• [Passage provided]:
Quick Links

RE: Parallel INSERT (INTO ... SELECT ...)

From:	"tsunakawa(dot)takay(at)fujitsu(dot)com" <tsunakawa(dot)takay(at)fujitsu(dot)com>
To:	Greg Nancarrow <gregn4422(at)gmail(dot)com>, 'Amit Kapila' <amit(dot)kapila16(at)gmail(dot)com>, "tanghy(dot)fnst(at)cn(dot)fujitsu(dot)com" <tanghy(dot)fnst(at)cn(dot)fujitsu(dot)com>
Cc:	Dilip Kumar <dilipbalaut(at)gmail(dot)com>, vignesh C <vignesh21(at)gmail(dot)com>, Bharath Rupireddy <bharath(dot)rupireddyforpostgres(at)gmail(dot)com>, Andres Freund <andres(at)anarazel(dot)de>, PostgreSQL-development <pgsql-hackers(at)postgresql(dot)org>, Antonin Houska <ah(at)cybertec(dot)at>
Subject:	RE: Parallel INSERT (INTO ... SELECT ...)
Date:	2021-02-04 00:56:49
Message-ID:	TYAPR01MB2990DA4BCAEB495F999E0C36FEB39@TYAPR01MB2990.jpnprd01.prod.outlook.com
Views:	Raw Message \| Whole Thread \| Download mbox \| Resend email
Thread:
Lists:	pgsql-hackers

From: Amit Kapila <amit(dot)kapila16(at)gmail(dot)com>
> On Mon, Jan 18, 2021 at 2:40 PM Tang, Haiying
> <tanghy(dot)fnst(at)cn(dot)fujitsu(dot)com> wrote:
> > Execute EXPLAIN on Patched:
> > postgres=# explain (ANALYZE, BUFFERS, VERBOSE) insert into test_part
> select * from test_data1;
> > QUERY PLAN
> >
> ---------------------------------------------------------------------------
> ---------------------------------------------
> > Insert on public.test_part (cost=0.00..15.00 rows=0 width=0) (actual
> time=44.139..44.140 rows=0 loops=1)
> > Buffers: shared hit=1005 read=1000 dirtied=3000 written=2000
> > -> Seq Scan on public.test_data1 (cost=0.00..15.00 rows=1000
> width=8) (actual time=0.007..0.201 rows=1000 loops=1)
> > Output: test_data1.a, test_data1.b
> > Buffers: shared hit=5
> > Planning:
> > Buffers: shared hit=27011
> > Planning Time: 24.526 ms
> > Execution Time: 44.981 ms
> >
> > Execute EXPLAIN on non-Patched:
> > postgres=# explain (ANALYZE, BUFFERS, VERBOSE) insert into test_part
> select * from test_data1;
> > QUERY PLAN
> >
> ---------------------------------------------------------------------------
> ---------------------------------------------
> > Insert on public.test_part (cost=0.00..15.00 rows=0 width=0) (actual
> time=72.656..72.657 rows=0 loops=1)

• [To do]:
Answer from the mailing-list message on parallel INSERT:
1. On what date was the message sent?
2. What planning time does the EXPLAIN run on the patched build report?
3. Which mailing list is the message posted to?

• [Information provided]:

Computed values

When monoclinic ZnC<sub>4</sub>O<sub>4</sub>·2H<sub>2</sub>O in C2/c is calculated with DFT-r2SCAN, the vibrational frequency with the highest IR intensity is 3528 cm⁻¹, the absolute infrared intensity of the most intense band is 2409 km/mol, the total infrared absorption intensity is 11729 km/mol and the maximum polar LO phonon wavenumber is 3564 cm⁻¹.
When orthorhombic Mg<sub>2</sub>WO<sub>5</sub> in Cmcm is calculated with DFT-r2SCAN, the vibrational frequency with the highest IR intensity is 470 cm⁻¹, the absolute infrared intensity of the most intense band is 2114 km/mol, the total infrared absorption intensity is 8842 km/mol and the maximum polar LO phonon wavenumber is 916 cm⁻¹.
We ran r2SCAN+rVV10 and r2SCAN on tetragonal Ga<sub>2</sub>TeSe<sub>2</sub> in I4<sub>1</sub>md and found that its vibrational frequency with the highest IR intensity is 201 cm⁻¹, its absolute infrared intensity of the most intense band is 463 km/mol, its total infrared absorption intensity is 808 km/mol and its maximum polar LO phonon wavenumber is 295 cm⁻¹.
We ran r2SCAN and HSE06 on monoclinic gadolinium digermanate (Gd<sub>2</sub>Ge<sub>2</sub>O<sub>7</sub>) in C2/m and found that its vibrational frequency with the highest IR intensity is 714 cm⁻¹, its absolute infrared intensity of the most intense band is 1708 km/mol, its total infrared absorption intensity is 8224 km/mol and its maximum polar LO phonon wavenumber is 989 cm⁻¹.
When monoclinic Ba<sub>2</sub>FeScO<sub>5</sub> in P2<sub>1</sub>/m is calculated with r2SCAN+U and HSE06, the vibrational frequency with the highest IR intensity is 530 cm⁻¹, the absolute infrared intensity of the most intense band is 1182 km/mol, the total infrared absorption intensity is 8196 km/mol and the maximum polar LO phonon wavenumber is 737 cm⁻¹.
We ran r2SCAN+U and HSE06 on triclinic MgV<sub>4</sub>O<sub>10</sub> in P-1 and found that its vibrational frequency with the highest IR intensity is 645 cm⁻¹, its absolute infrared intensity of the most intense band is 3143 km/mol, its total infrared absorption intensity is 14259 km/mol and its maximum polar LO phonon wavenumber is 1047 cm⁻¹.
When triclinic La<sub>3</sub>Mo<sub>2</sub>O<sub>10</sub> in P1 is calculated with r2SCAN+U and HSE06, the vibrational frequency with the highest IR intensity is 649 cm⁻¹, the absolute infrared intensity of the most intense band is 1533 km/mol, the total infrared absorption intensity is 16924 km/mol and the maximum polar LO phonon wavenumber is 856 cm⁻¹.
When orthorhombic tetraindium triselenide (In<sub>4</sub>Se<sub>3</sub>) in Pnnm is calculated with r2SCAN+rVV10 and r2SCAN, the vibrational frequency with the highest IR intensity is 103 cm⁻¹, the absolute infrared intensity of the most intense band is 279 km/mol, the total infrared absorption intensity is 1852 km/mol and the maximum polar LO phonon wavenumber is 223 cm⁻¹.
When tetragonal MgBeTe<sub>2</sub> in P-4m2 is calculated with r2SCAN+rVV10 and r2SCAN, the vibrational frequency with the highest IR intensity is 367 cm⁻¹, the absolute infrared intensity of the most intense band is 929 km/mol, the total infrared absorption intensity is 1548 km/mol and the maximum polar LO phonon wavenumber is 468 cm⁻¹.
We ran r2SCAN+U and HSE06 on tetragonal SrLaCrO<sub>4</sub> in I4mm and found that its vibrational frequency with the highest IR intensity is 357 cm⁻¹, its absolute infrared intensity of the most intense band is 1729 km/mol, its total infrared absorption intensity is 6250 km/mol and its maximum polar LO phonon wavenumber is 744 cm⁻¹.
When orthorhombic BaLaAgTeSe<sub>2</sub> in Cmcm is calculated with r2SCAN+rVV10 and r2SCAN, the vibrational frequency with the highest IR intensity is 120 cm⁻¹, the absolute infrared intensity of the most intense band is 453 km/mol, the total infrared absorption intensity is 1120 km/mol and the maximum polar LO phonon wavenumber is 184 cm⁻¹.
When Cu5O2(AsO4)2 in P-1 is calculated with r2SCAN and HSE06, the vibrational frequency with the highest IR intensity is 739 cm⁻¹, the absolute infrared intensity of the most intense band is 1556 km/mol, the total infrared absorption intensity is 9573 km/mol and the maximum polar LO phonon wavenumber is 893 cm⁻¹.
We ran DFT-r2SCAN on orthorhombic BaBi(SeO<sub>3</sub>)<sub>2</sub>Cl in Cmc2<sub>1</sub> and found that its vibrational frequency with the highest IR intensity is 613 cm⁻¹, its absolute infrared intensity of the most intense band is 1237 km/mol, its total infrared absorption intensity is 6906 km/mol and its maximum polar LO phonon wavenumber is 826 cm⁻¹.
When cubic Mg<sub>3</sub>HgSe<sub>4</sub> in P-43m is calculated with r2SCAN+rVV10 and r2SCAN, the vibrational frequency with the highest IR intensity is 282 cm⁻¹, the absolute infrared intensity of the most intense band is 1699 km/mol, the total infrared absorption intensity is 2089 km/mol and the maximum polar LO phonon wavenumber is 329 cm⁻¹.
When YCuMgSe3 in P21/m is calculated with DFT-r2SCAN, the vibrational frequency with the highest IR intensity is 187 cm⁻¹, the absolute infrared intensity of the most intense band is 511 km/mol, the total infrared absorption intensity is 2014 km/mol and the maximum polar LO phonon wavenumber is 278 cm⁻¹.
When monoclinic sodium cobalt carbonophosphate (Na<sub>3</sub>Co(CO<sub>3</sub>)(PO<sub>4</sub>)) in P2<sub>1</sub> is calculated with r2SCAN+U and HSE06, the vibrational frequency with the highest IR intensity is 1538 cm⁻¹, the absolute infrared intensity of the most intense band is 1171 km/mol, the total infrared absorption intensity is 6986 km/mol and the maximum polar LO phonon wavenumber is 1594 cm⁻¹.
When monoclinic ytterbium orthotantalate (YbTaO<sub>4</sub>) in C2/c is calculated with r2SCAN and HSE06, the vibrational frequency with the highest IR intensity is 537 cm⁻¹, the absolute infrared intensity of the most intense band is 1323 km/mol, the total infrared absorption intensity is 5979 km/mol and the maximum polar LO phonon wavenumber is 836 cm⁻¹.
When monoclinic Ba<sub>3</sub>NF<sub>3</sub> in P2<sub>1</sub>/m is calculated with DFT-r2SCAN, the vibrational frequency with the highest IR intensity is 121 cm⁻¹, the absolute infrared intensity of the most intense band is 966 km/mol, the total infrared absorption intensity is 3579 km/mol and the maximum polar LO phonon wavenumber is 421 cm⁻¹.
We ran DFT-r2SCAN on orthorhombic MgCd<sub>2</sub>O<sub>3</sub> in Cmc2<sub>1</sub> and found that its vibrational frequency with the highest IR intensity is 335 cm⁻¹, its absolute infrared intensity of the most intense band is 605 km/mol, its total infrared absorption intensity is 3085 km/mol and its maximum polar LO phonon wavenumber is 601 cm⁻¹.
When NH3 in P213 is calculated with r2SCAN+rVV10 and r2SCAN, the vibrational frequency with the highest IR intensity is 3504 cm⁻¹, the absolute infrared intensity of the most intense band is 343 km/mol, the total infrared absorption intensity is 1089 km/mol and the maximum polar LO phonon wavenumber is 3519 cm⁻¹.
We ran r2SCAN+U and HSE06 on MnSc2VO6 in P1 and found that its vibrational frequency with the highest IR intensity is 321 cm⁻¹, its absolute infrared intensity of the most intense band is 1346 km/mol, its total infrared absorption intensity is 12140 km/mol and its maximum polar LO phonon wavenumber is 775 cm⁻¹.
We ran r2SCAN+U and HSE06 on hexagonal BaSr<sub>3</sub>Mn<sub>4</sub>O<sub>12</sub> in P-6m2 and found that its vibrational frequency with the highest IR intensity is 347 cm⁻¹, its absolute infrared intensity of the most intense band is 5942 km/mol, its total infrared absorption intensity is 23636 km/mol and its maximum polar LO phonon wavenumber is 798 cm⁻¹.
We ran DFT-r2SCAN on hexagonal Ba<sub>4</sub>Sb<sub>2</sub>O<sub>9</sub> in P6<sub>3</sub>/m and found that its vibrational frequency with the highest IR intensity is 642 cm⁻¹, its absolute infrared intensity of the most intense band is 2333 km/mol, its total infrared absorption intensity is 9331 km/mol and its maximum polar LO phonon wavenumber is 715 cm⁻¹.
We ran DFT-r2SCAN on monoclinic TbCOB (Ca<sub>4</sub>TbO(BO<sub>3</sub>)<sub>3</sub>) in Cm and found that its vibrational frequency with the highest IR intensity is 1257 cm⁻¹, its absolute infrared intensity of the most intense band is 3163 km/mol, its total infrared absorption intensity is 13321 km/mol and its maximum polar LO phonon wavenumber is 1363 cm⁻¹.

• [Task answer]:
1. 2021-02-04
2. 24.526 ms
3. pgsql-hackers